WHAT YOU NEED TO DO: Entries follow. Return each line that contains the word "splitting".

SUPPLIED DATA Start Marker

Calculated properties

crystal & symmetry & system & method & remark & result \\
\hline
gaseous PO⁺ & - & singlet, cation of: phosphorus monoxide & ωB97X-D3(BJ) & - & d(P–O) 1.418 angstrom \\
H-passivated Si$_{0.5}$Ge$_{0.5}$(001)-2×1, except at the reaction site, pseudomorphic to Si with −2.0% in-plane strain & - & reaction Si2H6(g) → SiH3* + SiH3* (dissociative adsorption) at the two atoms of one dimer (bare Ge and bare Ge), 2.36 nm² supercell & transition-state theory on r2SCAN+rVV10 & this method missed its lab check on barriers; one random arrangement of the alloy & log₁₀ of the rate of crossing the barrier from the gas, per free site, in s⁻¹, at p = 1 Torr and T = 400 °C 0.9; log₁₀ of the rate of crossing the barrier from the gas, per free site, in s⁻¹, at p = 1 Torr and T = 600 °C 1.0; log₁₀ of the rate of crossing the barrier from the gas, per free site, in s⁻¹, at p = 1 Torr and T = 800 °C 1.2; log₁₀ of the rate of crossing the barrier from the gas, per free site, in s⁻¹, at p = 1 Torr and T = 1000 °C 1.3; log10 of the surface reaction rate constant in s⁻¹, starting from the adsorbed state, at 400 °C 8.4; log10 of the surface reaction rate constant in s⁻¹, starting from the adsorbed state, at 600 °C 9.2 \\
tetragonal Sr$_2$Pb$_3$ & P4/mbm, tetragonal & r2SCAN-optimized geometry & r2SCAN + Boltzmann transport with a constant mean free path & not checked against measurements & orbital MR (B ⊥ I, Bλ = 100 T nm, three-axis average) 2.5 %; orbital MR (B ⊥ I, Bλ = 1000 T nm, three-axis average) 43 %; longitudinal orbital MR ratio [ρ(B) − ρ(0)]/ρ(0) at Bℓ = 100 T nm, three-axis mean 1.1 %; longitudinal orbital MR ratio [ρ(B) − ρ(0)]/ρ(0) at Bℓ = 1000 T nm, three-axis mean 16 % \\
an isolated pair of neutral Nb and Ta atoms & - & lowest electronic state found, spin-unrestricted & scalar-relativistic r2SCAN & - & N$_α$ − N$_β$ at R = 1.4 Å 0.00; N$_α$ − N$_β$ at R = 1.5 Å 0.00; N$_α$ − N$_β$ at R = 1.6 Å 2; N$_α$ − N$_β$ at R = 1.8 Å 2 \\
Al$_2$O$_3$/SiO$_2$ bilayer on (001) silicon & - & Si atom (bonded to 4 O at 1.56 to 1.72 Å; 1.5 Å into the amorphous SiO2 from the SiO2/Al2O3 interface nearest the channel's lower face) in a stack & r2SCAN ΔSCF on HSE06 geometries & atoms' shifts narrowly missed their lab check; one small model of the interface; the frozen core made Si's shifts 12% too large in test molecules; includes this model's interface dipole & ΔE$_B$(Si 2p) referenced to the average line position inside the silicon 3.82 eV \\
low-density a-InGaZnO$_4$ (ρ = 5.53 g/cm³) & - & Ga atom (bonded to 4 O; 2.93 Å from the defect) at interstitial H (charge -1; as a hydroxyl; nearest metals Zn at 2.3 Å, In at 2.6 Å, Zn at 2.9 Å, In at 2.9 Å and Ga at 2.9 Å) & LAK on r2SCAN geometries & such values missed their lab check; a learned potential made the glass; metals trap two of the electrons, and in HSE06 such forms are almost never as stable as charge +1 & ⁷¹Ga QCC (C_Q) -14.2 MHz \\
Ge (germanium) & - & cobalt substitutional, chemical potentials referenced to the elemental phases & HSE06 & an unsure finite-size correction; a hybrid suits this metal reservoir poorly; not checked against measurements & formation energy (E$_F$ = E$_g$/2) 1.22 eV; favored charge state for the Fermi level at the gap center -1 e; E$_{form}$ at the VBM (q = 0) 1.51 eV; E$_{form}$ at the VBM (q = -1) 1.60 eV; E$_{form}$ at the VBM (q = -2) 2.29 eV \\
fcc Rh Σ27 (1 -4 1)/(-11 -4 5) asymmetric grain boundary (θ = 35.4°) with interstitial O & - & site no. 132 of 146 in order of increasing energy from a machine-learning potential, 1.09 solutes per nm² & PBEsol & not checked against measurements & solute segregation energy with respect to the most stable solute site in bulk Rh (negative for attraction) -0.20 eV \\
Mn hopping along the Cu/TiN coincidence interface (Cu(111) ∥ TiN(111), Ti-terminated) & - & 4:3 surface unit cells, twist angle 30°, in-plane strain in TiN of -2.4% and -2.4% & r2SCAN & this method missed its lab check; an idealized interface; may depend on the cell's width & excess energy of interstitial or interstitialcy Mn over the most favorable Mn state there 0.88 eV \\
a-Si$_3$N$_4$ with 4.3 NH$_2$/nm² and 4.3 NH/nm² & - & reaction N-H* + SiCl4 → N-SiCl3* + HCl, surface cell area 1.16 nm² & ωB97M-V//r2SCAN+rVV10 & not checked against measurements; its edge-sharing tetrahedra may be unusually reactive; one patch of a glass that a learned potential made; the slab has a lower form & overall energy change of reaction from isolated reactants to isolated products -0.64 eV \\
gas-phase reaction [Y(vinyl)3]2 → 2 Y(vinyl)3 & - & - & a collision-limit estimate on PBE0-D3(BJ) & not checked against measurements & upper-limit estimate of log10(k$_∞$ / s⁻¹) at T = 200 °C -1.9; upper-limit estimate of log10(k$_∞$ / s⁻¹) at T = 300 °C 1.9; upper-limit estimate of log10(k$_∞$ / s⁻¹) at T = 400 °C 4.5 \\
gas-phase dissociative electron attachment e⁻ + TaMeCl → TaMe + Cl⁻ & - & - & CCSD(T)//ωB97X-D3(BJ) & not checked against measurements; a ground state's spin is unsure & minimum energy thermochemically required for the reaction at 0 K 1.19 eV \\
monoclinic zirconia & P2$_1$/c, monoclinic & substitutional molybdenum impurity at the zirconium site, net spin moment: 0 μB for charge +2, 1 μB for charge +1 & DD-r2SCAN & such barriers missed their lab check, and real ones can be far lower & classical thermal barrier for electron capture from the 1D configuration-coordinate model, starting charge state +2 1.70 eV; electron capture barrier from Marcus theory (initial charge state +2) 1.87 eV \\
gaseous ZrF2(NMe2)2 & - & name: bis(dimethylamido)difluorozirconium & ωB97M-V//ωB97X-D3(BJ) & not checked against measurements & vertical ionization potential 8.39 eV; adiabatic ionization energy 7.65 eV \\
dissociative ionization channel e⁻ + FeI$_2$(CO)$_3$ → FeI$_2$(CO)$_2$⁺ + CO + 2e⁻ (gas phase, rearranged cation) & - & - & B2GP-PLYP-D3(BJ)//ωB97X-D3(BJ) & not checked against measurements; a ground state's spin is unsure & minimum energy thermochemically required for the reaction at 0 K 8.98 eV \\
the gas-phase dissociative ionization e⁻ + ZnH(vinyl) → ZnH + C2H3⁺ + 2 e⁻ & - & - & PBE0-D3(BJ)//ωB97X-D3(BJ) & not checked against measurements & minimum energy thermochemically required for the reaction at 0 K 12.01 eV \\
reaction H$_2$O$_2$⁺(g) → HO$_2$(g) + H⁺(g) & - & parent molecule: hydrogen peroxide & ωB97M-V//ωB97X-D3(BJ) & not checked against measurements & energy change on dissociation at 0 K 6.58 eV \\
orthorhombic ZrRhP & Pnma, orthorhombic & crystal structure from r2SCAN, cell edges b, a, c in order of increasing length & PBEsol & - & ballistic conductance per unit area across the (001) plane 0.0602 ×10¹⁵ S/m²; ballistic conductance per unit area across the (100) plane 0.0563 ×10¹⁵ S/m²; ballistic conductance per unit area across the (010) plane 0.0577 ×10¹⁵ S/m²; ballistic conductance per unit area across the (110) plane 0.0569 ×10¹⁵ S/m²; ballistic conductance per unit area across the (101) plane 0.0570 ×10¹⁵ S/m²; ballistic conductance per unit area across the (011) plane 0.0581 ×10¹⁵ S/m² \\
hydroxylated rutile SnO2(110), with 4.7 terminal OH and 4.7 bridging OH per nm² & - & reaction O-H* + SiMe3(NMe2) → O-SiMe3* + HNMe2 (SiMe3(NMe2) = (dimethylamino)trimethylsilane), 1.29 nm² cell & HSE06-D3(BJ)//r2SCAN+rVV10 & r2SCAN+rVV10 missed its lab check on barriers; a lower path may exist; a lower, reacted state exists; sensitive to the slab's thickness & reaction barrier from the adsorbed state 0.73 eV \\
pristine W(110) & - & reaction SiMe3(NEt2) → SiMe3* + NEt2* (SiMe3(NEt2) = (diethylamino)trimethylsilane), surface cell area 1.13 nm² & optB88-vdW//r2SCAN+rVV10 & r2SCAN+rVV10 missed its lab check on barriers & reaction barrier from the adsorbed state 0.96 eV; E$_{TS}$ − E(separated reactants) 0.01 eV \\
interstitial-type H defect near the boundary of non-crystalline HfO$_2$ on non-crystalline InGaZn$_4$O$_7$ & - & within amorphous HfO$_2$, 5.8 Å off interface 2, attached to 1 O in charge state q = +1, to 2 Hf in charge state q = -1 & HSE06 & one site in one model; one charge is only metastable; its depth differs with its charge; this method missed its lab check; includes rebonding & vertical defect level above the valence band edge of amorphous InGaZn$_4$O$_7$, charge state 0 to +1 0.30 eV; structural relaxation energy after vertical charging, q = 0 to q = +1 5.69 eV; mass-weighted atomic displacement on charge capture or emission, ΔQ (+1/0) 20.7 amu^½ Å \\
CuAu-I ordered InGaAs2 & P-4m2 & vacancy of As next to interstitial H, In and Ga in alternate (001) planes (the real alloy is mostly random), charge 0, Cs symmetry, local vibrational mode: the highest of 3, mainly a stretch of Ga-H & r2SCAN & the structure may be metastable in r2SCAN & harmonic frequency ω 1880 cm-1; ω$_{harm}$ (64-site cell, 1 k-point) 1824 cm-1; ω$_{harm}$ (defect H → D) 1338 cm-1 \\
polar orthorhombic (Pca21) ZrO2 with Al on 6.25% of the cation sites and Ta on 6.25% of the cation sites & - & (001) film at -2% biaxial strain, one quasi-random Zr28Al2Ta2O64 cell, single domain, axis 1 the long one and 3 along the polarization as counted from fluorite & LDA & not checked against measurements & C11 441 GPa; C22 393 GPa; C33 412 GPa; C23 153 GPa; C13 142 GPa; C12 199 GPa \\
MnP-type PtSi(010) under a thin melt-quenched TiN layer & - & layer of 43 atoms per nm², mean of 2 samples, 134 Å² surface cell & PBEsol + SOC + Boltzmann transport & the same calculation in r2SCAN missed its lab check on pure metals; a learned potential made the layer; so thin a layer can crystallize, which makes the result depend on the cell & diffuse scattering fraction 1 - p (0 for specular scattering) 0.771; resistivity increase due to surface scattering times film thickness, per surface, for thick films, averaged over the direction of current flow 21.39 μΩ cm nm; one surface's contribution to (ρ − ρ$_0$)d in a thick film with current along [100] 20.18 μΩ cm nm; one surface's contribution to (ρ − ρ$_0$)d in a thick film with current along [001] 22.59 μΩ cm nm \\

SUPPLIED DATA End Marker
SUPPLIED DATA Start Marker

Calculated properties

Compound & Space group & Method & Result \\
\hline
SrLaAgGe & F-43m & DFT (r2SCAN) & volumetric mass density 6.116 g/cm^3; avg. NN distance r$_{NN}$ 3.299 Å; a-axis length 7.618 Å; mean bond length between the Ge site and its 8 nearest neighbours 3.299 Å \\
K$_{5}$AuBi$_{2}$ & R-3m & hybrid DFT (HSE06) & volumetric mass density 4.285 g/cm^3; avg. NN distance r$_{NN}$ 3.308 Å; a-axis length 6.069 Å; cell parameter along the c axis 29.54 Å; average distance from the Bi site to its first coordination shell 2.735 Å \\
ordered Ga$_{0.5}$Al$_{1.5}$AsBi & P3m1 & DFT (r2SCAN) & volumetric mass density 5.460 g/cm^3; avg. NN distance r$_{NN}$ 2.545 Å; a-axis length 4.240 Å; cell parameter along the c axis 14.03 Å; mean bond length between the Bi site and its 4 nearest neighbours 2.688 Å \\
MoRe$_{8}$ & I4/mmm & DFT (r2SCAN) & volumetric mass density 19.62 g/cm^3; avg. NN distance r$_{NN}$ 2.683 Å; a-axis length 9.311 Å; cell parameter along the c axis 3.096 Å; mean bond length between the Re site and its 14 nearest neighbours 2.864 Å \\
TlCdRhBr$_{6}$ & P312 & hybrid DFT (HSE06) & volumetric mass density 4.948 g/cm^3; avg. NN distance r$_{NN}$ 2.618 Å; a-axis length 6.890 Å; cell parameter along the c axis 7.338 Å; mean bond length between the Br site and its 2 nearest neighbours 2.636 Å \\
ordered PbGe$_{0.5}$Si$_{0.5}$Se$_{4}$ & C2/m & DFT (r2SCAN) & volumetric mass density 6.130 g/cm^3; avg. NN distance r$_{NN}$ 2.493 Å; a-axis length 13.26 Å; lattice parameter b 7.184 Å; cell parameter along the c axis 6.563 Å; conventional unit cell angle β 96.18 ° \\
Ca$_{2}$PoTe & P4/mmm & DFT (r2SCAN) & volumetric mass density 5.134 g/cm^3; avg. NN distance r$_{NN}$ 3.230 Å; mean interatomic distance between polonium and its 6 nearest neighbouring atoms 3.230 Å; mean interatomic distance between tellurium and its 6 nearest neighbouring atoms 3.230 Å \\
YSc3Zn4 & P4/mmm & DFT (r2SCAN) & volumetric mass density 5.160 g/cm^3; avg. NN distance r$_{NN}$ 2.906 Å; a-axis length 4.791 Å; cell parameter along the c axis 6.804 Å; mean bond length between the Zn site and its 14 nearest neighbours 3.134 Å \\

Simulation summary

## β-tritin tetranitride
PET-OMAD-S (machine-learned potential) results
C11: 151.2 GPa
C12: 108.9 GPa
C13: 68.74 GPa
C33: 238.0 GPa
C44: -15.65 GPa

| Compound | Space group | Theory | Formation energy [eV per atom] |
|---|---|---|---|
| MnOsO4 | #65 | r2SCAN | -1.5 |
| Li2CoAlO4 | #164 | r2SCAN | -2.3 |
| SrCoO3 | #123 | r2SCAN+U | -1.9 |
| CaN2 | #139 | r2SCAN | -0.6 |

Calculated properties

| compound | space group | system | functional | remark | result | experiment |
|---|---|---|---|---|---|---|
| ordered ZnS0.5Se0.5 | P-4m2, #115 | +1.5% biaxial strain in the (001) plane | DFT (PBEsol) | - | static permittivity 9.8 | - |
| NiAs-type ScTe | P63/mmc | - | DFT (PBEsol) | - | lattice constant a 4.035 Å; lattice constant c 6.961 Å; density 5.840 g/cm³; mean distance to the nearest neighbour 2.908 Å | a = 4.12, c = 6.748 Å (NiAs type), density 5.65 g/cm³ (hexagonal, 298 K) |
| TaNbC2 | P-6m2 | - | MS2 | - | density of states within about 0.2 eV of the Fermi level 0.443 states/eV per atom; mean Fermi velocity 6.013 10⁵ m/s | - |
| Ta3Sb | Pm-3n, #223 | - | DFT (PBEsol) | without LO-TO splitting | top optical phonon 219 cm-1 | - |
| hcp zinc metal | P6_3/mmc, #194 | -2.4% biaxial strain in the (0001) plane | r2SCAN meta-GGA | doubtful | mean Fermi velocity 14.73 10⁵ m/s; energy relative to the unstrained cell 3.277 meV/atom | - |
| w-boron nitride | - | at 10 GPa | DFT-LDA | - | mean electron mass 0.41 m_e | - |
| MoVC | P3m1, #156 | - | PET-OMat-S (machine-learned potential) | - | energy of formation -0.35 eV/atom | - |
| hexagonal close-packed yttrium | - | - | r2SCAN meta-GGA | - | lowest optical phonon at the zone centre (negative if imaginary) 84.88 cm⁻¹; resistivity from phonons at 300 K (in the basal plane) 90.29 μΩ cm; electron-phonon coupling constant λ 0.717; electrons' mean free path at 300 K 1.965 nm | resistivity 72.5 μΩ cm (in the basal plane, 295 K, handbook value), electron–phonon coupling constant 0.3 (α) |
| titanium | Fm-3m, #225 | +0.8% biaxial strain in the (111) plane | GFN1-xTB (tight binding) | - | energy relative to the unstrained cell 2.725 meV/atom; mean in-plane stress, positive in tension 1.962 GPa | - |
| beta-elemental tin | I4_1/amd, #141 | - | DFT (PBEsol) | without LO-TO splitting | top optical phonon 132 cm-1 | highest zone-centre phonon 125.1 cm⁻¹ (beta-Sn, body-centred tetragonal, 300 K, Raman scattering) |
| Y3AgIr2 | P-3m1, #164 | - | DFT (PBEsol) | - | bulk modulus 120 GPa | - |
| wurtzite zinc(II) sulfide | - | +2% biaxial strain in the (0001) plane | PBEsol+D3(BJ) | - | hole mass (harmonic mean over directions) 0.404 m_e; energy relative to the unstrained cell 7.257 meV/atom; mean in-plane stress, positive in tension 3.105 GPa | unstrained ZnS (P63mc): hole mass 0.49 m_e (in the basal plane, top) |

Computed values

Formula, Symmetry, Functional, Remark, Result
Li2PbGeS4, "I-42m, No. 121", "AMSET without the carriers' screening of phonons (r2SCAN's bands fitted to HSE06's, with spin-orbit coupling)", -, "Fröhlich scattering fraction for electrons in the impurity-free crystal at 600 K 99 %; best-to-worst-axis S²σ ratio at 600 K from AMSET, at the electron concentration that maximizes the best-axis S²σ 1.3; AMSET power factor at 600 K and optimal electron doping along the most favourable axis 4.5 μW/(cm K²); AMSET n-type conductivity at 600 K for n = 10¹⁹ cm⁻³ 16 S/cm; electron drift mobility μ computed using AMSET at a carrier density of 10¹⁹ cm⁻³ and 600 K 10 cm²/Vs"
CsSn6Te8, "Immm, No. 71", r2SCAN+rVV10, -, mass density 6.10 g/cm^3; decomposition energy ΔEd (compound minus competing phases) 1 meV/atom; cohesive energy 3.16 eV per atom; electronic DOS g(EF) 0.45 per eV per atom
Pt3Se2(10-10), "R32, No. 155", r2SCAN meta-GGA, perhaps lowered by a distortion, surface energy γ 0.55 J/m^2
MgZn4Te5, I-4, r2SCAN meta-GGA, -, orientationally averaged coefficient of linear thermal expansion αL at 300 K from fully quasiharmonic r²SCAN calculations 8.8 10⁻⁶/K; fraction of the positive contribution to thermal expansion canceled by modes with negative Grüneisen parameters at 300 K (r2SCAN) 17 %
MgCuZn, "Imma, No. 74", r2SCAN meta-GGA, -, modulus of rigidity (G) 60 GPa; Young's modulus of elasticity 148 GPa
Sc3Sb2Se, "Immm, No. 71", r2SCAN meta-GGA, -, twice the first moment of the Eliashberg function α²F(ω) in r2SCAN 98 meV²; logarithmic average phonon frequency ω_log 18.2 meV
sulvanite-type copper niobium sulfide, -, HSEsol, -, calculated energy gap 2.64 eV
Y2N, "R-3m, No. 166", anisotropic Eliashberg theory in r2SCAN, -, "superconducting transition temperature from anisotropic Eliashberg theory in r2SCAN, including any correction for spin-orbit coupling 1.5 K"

SUPPLIED DATA End Marker

OUTPUT FOR THIS TASK:
| Ta3Sb | Pm-3n, #223 | - | DFT (PBEsol) | without LO-TO splitting | top optical phonon 219 cm-1 | - |
| beta-elemental tin | I4_1/amd, #141 | - | DFT (PBEsol) | without LO-TO splitting | top optical phonon 132 cm-1 | highest zone-centre phonon 125.1 cm⁻¹ (beta-Sn, body-centred tetragonal, 300 K, Raman scattering) |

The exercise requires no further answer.